Mar 09, 2009 15:36
Just saw Watchmen. (Spoilerinos ahoy)
Zach Snyder did not ruin it. As one of the few people in the circles I run in who severely disliked 300, (not gonna say I hated it, but I did not enjoy it) I was pleasantly surprised by this. I liked it overall, but rather than any kind of half-hearted review that I'll likely get bored of writing halfway through, I shall instead make a little list of points that occurred to me over the course of the movie.
-I was not expecting to like the soundtrack as much as I did. I don't mean the ambient orchestral stuff, I mean the honest-to-god-real-life songs they used. From 'The Times They Are A-Changin'' with the opening credit montage to "All Along The Watchtower" near the end, I thought it was really well done. I thought about going and picking up the soundtrack, then I realized that the reason I liked the soundtrack so much was because I liked the songs on it, and I already had most of them anyway. Almost embarassing! (As an aside, I LOVED 'Everybody Wants to Rule the World' playing fairly quietly in the background of one of Veidt's scenes. The song isn't even on the official soundtrack, but it was a cool little aural cue.)

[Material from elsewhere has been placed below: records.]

DFT results

We ran DFT-r2SCAN on YbMnSb2 (P4/nmm) and found that its net magnetic moment μ is 0.00 μB/atom.

When γ-Ga (Cmcm) is calculated with DFT-r2SCAN, the real dielectric function ε_1(633 nm) is -47 and the imaginary permittivity ε″ at 633 nm is 36.

When hexagonal AsK4Na2P (#187) is calculated with r²SCAN+rVV10, the density of states effective mass for electrons is 0.17 m_0, the CB effective density of states at 300 K is 1.7e+18 cm⁻³, the energy of the next conduction band above the lowest one is 2.14 eV, the hole effective mass m_p* is 2.8 m_0, the m_dh* is 4.3 m_0 and the N_V (300 K) is 2.2e+20 cm⁻³.

When monoclinic antimony telluride (#12) is calculated with r²SCAN + SOC, the spin splitting of the valence band is 0.00 meV, the valence-band linear Rashba/Dresselhaus spin-splitting coefficient is 0.00 eV Å, the conduction-band spin splitting is 0.00 meV and the spin-splitting coefficient α for conduction electrons is 0.00 eV Å.

When cubic Ga2PdRu (#225) is calculated with DFT-r2SCAN, the volume is 13.9 A^3/atom.

When monoclinic NiRh2Sn4 (#12) is calculated with DFT-r2SCAN, the absorptive part of the interband relative permittivity at 3 eV is 16 and the absorptive part of the interband relative permittivity at 5 eV is 8.9.

We ran DFT-r2SCAN on Hf3Mn2Ga (P4/mmm) (remark: metallic, and in good metals electrons carry most of the heat) and found that its B/G ratio is 2.05, its longitudinal sound velocity is 4.55 km/s, its transverse elastic wave velocity v_t is 2.48 km/s, its average sound velocity is 2.76 km/s, its θ_Debye is 323 K and its minimum lattice contribution to the thermal conductivity is 0.82 W/m·K.

We ran DFT-r2SCAN on orthorhombic CoMn (#25) and found that its calculated band gap E_g is 0.00 eV.

We ran r²SCAN+rVV10 on orthorhombic AuHRb2 (#63) and found that its pressure coefficient of the band gap dE_g/dP is -83.8 meV/GPa, its calculated hydrostatic deformation potential of the gap (dE_g/dlnV) is 1.26 eV, its calculated logarithmic volume derivative of the minimum direct bandgap is 1.26 eV and its bulk modulus B is 15.0 GPa.

We ran DFT-r2SCAN on orthorhombic CaPd3Si2 (#74) (remark: metallic, and in good metals electrons carry most of the heat) and found that its B/G ratio is 2.31, its longitudinal sound velocity is 5.46 km/s, its transverse elastic wave velocity v_t is 2.86 km/s, its average sound velocity is 3.20 km/s, its θ_Debye is 373 K and its minimum lattice contribution to the thermal conductivity is 0.95 W/m·K.

When monoclinic Cl6CrKSc (#15) is calculated with r²SCAN+U+rVV10, the electron band mass is 36.00 m_0.

We ran DFT-r2SCAN on monoclinic AgCuLa (#12) and found that its absorptive part of the interband relative permittivity at 3 eV is 9.8 and its absorptive part of the interband relative permittivity at 5 eV is 5.5.

When monoclinic CuIr2Rh (#12) is calculated with DFT-r2SCAN, the L* is 89, the a* coordinate in CIELAB color space is 0.00, the CIE 1976 b* coordinate is 3 and the chroma (C*_ab) is 3.

When tetragonal CoGaNi2 (#139) is calculated with DFT-r2SCAN, the formation enthalpy is -0.18 eV atom⁻¹.

We ran DFT-r2SCAN on Cs3Cd2SnF9 (P-3m1) and found that its mean Bader basin volume V_Bader of Cs is 33.0 Å^3, its mean Bader basin volume V_Bader of Cd is 14.1 Å^3, its mean Bader basin volume V_Bader of Sn is 18.2 Å^3 and its mean Bader basin volume V_Bader of F is 15.4 Å^3.

We ran DFT-r2SCAN on orthorhombic AuFeZr3 (#69) and found that its 4d-projected local density of states at the Fermi level per eV per zirconium atom is 1.02, its 3d-projected local density of states at the Fermi level per eV per iron atom is 0.53 and its 5d-projected local density of states at the Fermi level per eV per gold atom is 0.13.

When tetragonal Cl2EuF2Sr (#99) is calculated with DFT-r2SCAN, the net magnetic moment μ is 1.17 μB/atom.

We ran DFT-r2SCAN on rhombohedral H6SiSr (#166) and found that its formation enthalpy is -0.27 eV atom⁻¹.

When monoclinic BiPd8Pt2 (#12) is calculated with DFT-r2SCAN, the real dielectric function ε_1(633 nm) is -14 and the imaginary permittivity ε″ at 633 nm is 21.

-Casting was pretty good, no complaints. Rorschach was, in my opinion, pretty dead on in voice and appearance and demeanor.

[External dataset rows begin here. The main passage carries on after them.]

DFT results

orthorhombic SrLaAuSTe2 (space group Cmcm)
functional: PBEsol
calculated minimum direct band gap: 0.683 eV

1T-HfSe2
functional: r2SCAN
calculated minimum direct band gap: 1.770 eV
experiment: smallest direct gap 2.02 eV (1T, reflectivity)

BeCu2I4 (space group I-42m), (101) surface, 21.0 Å film
functional: PBEsol
calculated minimum direct band gap: 2.456 eV

Sr2TiPtO6 (space group I4/m), (100) surface, 11.0 Å film
functional: HISS
calculated minimum direct band gap: 2.928 eV

tetragonal GaAs (space group P42/mnm)
functional: HSE06
calculated minimum direct band gap: 1.319 eV
experiment: GaAs (zincblende, F-43m): band gap 1.42 eV (298 K)

B4CO4, (110)-oriented film, ~12 Å thick, indexed on the ordered crystal's axes
functional: HISS
calculated minimum direct band gap: 7.237 eV

tetragonal BaAlSiF (space group P4/nmm)
functional: HSE12+SOC
remark: doubtful: the k-mesh, or the interpolation on it, may be too coarse
calculated minimum direct band gap: 0.226 eV

hexagonal GaAl2As3 (space group P63mc), (10-10) surface, film thickness 6.9 Å
functional: GW (G₀W₀@r2SCAN)
calculated minimum direct band gap: 2.601 eV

-But because the portrayal was so dead on, I felt a bit let down when it came to his backstory flashbacks. I can understand truncating the psychiatrist scenes: pacing those would have been tricky in a movie already almost 3 hours long. I hope that maybe some of the missing elements pop up on a DVD: the Kitty Genovese reference to show why he did the hero thing in the first place; why he wore the mask ("Black and white, always changing, never mixing into grey").
Again, spoileroonies ahoy.
What did bug me was the way they portrayed that moment of his psychotic break. Yes, he killed the kidnapper. In the film version, he takes the cleaver and hacks the guy's head after chaining him to the stove. Yes, he's a crezzy murderer, we get it.

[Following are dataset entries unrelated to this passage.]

compound, system, method, remark, diameter of the widest opening once the most weakly held molecule is removed [Å]
amorphous HfO2 with 6.7 OH per 100 Å² of surface, "full inhibitor layer of imidazole (bound by imidazole + OH* → C3H3N2* + H2O), supercell area 1.19 nm², surface density 3.3 molecules per nm²", r2SCAN+rVV10, one patch of a glass that a learned potential made; the full layer is unfavourable at 200 °C and 100 Pa, 4.9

Computed values

DFT-HSE06 run on CrSi (P4/nmm), neutral C interstitial, 32-atom cell, Cr-rich (remark: doubtful: it includes the strain energy of another functional's geometry) finished: formation energy E_f = 2.3 eV
DFT (LDA) run on CaPd4Au8 (C2/m), neutral O interstitial, 26-atom cell, from the pure elements (remark: doubtful: it includes the strain energy of another functional's geometry) finished: formation energy E_f = -1.1 eV
DFT-r2SCAN run on Zr3Co2Ga4 (P-6, no. 174), neutral Co_Ga defect (9-fold site), 27-atom cell, from the pure elements (remark: doubtful: a missing or small moment may come from starting with too little spin, or none) finished: formation energy E_f = 1.2 eV
AM05 run on Hf2MoPd (Fm-3m, no. 225), neutral V_Pd defect, 32-atom cell, from the pure elements (remark: doubtful: it includes the strain energy of another functional's geometry) finished: formation energy E_f = 3.4 eV
PET-OMAD-S (machine-learned potential) run on Cu2Ni3Ge2 (R-3m, no. 166), neutral H_i defect, 28-atom cell, from the pure elements finished: formation energy E_f = 0.4 eV
MACE-MPA-0 (machine-learned potential) run on Sr3Ta2O7 (I4/mmm), neutral O vacancy (site 3 of 3), 24-atom cell, from the pure elements finished: formation energy E_f = 5.3 eV
DFT-r2SCAN run on Sc6NiGa2 (P-62m, no. 189), neutral V_Ga defect, 27-atom cell, from the pure elements (remark: doubtful) finished: formation energy E_f = 2.6 eV
PET-MAD-S 1.6 (machine-learned potential) run on SrCuInS3 (Cmcm, no. 63), neutral In_Sr defect, 36-atom cell, from the pure elements finished: formation energy E_f = 4.4 eV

Computed values

crystal & symmetry & case & functional & volume [Å³/atom] \\
\hline
HfZr3O8 & P4/mmm & at 2.5 GPa & PBEsol & 11 \\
DFT results

We ran DFT (r2SCAN) on Ta2S3 (space group P21/m) and found that its enthalpy of formation is -1.15 eV/atom.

In the comic, he chains the guy to the stove and puts a hacksaw next to him. (It might have been the cleaver, I don't have it handy at the moment to verify.) He sets the place on fire around him and lays out the kidnapper's options: hack his own hand off to escape the flames, or die in the fire.
I can't quite put my finger on why this change bothers me, but it seems very wrong to me. Rorshach is a fairly complex character and I feel like when they got the chance to shed a little light on him, they backed off. Why not leave it in? Time issues? They could have shaved a couple minutes off one of the (vaguely laughably Cinemaxish) sex scenes if they needed a few more minutes.
Other than a few other quibbles (quite a few of which were quibbles I had with the source material anyway) I largely enjoyed it the movie, though.
And somewhere, Alan Moore broods crankily on his onyx throne and smothers another angel in his beard.